◆ Exercise goal
In the data below, find the line that contains "gap 1.17 eV" and the line that contains "gap 1.94 eV". Copy both, plus every line between them, exactly.

◆ Supplied data
Computed values

## Sc2GeI2 (space group R-3m)
Boltzmann equation in r²SCAN+rVV10 results
share of the lattice thermal conductivity that is tunnelling between modes at 300 K by the Boltzmann equation in r2SCAN: 1.67 %
ratio of the best direction's lattice thermal conductivity to the worst's at 300 K by the Boltzmann equation in r2SCAN: 9.11
lattice thermal conductivity in its worst direction at 300 K by the Boltzmann equation in r2SCAN: 0.89 W/(m K)
mean width of the phonons, as a share of their frequency, at 300 K by the Boltzmann equation in r2SCAN: 1.41 %
mean lattice thermal conductivity at 300 K by the Boltzmann equation in r2SCAN: 5.67 W/(m K)

## L10 FeNi (space group P4/mmm)
r²SCAN, Reuss's bound at 300 K results
Reuss bulk modulus at 300 K by r2SCAN: 183.4 GPa

## CuNbO3F (space group P-1, triclinic)
hybrid DFT (HSE06) results
free path beyond which half of the heat is carried at 300 K by the Boltzmann equation in HSE06: 32.5 nm
share of the heat-carrying phonons' scattering that is by four-phonon collisions at 300 K by the Boltzmann equation in HSE06: 9.0 %

## GdRu3B2 (space group P6/mmm)
DFT (r2SCAN) results
largest atomic moment: 7.12 μB
magnetisation: 0.95 T
size of the spin polarisation at Fermi level: 19 %
lead of parallel spins over the best other order: 33 meV per magnetic atom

DFT results

crystal & space group & system & functional & remark & result \\
\hline
Ba₂AgSbO₆ & I4/m & +2.4% [001] uniaxial strain & GGA-PBEsol & - & calculated band gap 0.94 eV \\
NbMo & Pm3̄m & -3% [110] uniaxial strain & PET-OMAD-S (machine-learned potential) & without LO-TO splitting & highest zone-center phonon frequency 251 cm⁻¹ \\
Mg3PdGa2Al3 & P-62m & - & r²SCAN-L & - & formation energy -0.30 eV per atom \\
AlVNb₂O₈ & Cm & alternating spin-up and spin-down (110) planes & TM & - & net magnetic moment 0.00 μB per atom \\
Sn₃Hg₃Se₂Te₄ & C2/m & C2/m atomic arrangement with 50% mixed pairs & PET-OMAD-S (machine-learned potential) & - & volume 27.4 Å³ per atom \\
CaSrSc4O8 & P-31m & - & HSE & - & volume 16.4 Å³ per atom \\
InGaSe₂ & Imma & - & r²SCAN-L & - & calculated band gap 0.00 eV \\
LuCr₂AlO₆ & R3 & - & MACE-MPA-0+D3(BJ) (machine-learned potential) & - & shear modulus (Hill average) 89.10 GPa; Young's modulus (Hill average) 234.3 GPa; elastic constant C11 333.9 GPa; elastic constant C12 172.1 GPa; elastic constant C13 147.3 GPa; elastic constant C33 303.7 GPa \\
Simulation summary

* trigonal InAl5AsSb5 (space group P3m1), under 6 GPa pressure: rSCAN computed band gap 1.17 eV
* Cd2Be4S3Se3 (space group P3m1): HISS+SOC computed band gap 3.61 eV
* hexagonal AlCu (space group P6/mmm), ε_[1-100] = +1.2%, uniaxial: r²SCAN computed band gap 0.00 eV; vs expt.: unstrained AlCu (C2/m): band gap = 0 eV (metallic, no gap)
* monoclinic SnGe2SeTeS (space group Cm): HSE (remark: doubtful: it relaxed to a cell whose proportions differ from the given one's by over 8%) computed band gap 0.40 eV
* InGa2Al2As5 (space group Cm): GW (G0W0@HSE06) computed band gap 1.94 eV
* rhombohedral ordered Hg0.2Zn0.8Te (space group R3m), under 1 GPa pressure: DD-r²SCANH+SOC computed band gap 1.23 eV
* orthorhombic RuCuAl6 (space group Cmmm): HSE computed band gap 0.00 eV
* In3Ga2P2Sb3 (space group R3m), +1% uniaxial strain along [0001]: B3PW91 (remark: doubtful: the run may have ended in a false, metastable or unconverged electronic or spin state) computed band gap 0.44 eV
* scheelite SrWO4 (space group I41/a): GGA-PBEsol computed band gap 4.44 eV
* CrSe2 (space group Pa-3): LDA+SOC computed band gap 0.00 eV; vs expt.: CrSe2 (1H (trigonal prismatic) monolayer, P63/mmc): band gap = 0.75 eV (monolayer, film, nanostructure, scanning tunneling spectroscopy)
* orthorhombic Cd2SnO4: HISS computed band gap 3.00 eV
* trigonal Pt3TeS2Se3 (space group P3m1): r²SCAN+rVV10 computed band gap 0.00 eV
* rhombohedral CaIn2SnO6 (space group R3), under 6 GPa pressure: HSE computed band gap 3.64 eV
* BeZnSnPbBi4 (space group I-4): HISS computed band gap 0.00 eV
* cubic W2MoRu (space group Fm-3m): HSE computed band gap 0.00 eV
* monoclinic Sn2PtS3Se3 (space group Cm), under 3 GPa pressure: DFT-LDA computed band gap 0.42 eV
* monoclinic In3AlAs2SbP (space group Cm): GGA-PBEsol (remark: doubtful: the gap is so narrow that the bands may be crossed or inverted) computed band gap 0.13 eV
* monoclinic ZnAl2Se2S2 (space group P2): DD-RSH-CAM computed band gap 3.95 eV
* MoW3O12 (space group Pm), +1.6% biaxial strain in the (001) plane, other dimensions held: SCAN computed band gap 1.46 eV
* monoclinic CdSnBiSb (space group Cm): HSE computed band gap 0.00 eV
* Y2SH4 (space group R-3m): DSH computed band gap 2.29 eV
* tetragonal Zr4ZnGa (space group I422): HSEsol computed band gap 0.00 eV
* orthorhombic RbAuS (space group Cmcm): PBEsol+D3(BJ) computed band gap 1.77 eV
* rhombohedral MgGa (space group R-3m): GGA-PBEsol computed band gap 0.00 eV
* rhombohedral MgRhF6 (space group R-3): HSE computed band gap 2.18 eV
* α-AgGaO2, (0001) plane strained biaxially by -3%: DD-r²SCANH computed band gap 2.27 eV; vs expt.: unstrained AgGaO2 (α, delafossite, R-3m): band gap = 2.38 eV
* monoclinic SrTa2S5O (space group Cm): GGA-PBEsol computed band gap 1.24 eV
* ferroelectric NaNO2: DD-RSH-CAM computed band gap 7.93 eV; vs expt.: optical gap = 3.14 eV (293 K)
* S (space group C2221), +1.5% biaxial strain in the (001) plane: DD-RSH-CAM (remark: doubtful: the k-points may have missed a band edge, or a crossing of bands) computed band gap 3.69 eV; vs expt.: unstrained S (Fddd): band gap = 2.65 eV (direct)
* trigonal ordered Sn0.25Si0.25Ge0.5 (space group P3m1), under 1.5 GPa pressure: HSE computed band gap 0.00 eV
* tetragonal Ir5Ni (space group P4/mmm), (110) plane strained biaxially by -1%: vdW-DF computed band gap 0.00 eV
* rhombohedral Sr2MgAu (space group R3m): MS-B86bl computed band gap 0.00 eV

Computed values

- Ba2BiAs5 in Cm: r2SCAN mean atomic volume 29.6 Å3/atom
- CsRhS₂ in C2/m, no. 12: r2SCAN mean atomic volume 22.4 Å3/atom
- Mg3CdS4 in P-43m: SCAN mean atomic volume 23.2 Å3/atom
- PdPt₃Ni₆ in Pm, no. 6: PBEsol mean atomic volume 12.4 Å3/atom
- Zr₂SeS in Imma, no. 74: GFN1-xTB (tight binding) (remark: doubtful: it relaxed to a cell whose proportions differ from the given one's by over 8%) mean atomic volume 20.9 Å3/atom
- CuCrO₄ in Cmcm, no. 63: PBEsol mean atomic volume 11.5 Å3/atom
- NaLa₂TlSe₄ in P2/m, no. 10: HSE06 mean atomic volume 30.9 Å3/atom
- MnAu2Ag6 in C2/m: PBEsol mean atomic volume 16.5 Å3/atom
- Al3In5O12 in Imm2: PBEsol mean atomic volume 11.7 Å3/atom
- BaAg₂Al in R3̄m, no. 166: MACE-MPA-0 (machine-learned potential) mean atomic volume 27.5 Å3/atom
- Np₂Pd₂In in P4/mbm, no. 127: r2SCAN (remark: not the ground state) mean atomic volume 23.0 Å3/atom
- CsAgBr2 in P4/nmm: PBEsol mean atomic volume 34.2 Å3/atom; vs lab value: CsAgBr2 (Cmcm): volume = 33.86 Å³/atom (diffraction)
- TiNb₄C₄ in I4/m, no. 87: vdW-DF3-opt1 mean atomic volume 12.1 Å3/atom
- PoSe3 in Im-3m: r2SCAN mean atomic volume 25.9 Å3/atom
- RbLiZnSe₂ in I4̄m2, no. 119: PET-OMAD-S (machine-learned potential) mean atomic volume 23.6 Å3/atom
- SrPt₂CuSi₂ in P3̄m1, no. 164: r2SCAN mean atomic volume 18.2 Å3/atom
- LaAgAl₄Ge₂ in R3̄m, no. 166: PBEsol mean atomic volume 20.5 Å3/atom
- AlIn2GaP3Sb in Pm: r2SCAN mean atomic volume 25.1 Å3/atom
- AgAu₃Hg₄SeS₃ in P1, no. 1: PET-MAD-S 1.6 (machine-learned potential) mean atomic volume 25.3 Å3/atom
- SrCF in C2/m, no. 12: SevenNet-0 (machine-learned potential) mean atomic volume 18.4 Å3/atom
- SrAgAlGa5 in P4mm: rMS-RPBEl mean atomic volume 20.7 Å3/atom
- Zr₄AsN₂S in P6̄m2, no. 187: PBEsol mean atomic volume 15.0 Å3/atom
- Hf₃TiIn in Cmcm, no. 63: MACE-MPA-0 (machine-learned potential) mean atomic volume 21.2 Å3/atom
- Sc3RuCo2Sn3 in P-62m: PBEsol mean atomic volume 17.3 Å3/atom
- YZr2Zn in P4mm: PET-OMat-S (machine-learned potential) mean atomic volume 23.0 Å3/atom
- Pb5SnSeS5 in Pm: r2SCAN mean atomic volume 26.9 Å3/atom
- Ni₈Zn₃Hg₃Ge₂ in Amm2, no. 38: PBEsol mean atomic volume 13.1 Å3/atom
- WIr₅Al₄ in P4/mmm, no. 123: r²SCAN+D3(BJ)-ATM mean atomic volume 13.6 Å3/atom
- HfZr2AuN in P4/mmm: HSE06 mean atomic volume 17.3 Å3/atom
- BaSb₂Al₂O₇ in R32, no. 155: HSE06 mean atomic volume 17.3 Å3/atom
- Rh4Pt5 in I4/mmm: r2SCAN mean atomic volume 14.6 Å3/atom
- PdRu6 in C2/m: r2SCAN mean atomic volume 13.7 Å3/atom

◆ Answer section
* trigonal InAl5AsSb5 (space group P3m1), under 6 GPa pressure: rSCAN computed band gap 1.17 eV
* Cd2Be4S3Se3 (space group P3m1): HISS+SOC computed band gap 3.61 eV
* hexagonal AlCu (space group P6/mmm), ε_[1-100] = +1.2%, uniaxial: r²SCAN computed band gap 0.00 eV; vs expt.: unstrained AlCu (C2/m): band gap = 0 eV (metallic, no gap)
* monoclinic SnGe2SeTeS (space group Cm): HSE (remark: doubtful: it relaxed to a cell whose proportions differ from the given one's by over 8%) computed band gap 0.40 eV
* InGa2Al2As5 (space group Cm): GW (G0W0@HSE06) computed band gap 1.94 eV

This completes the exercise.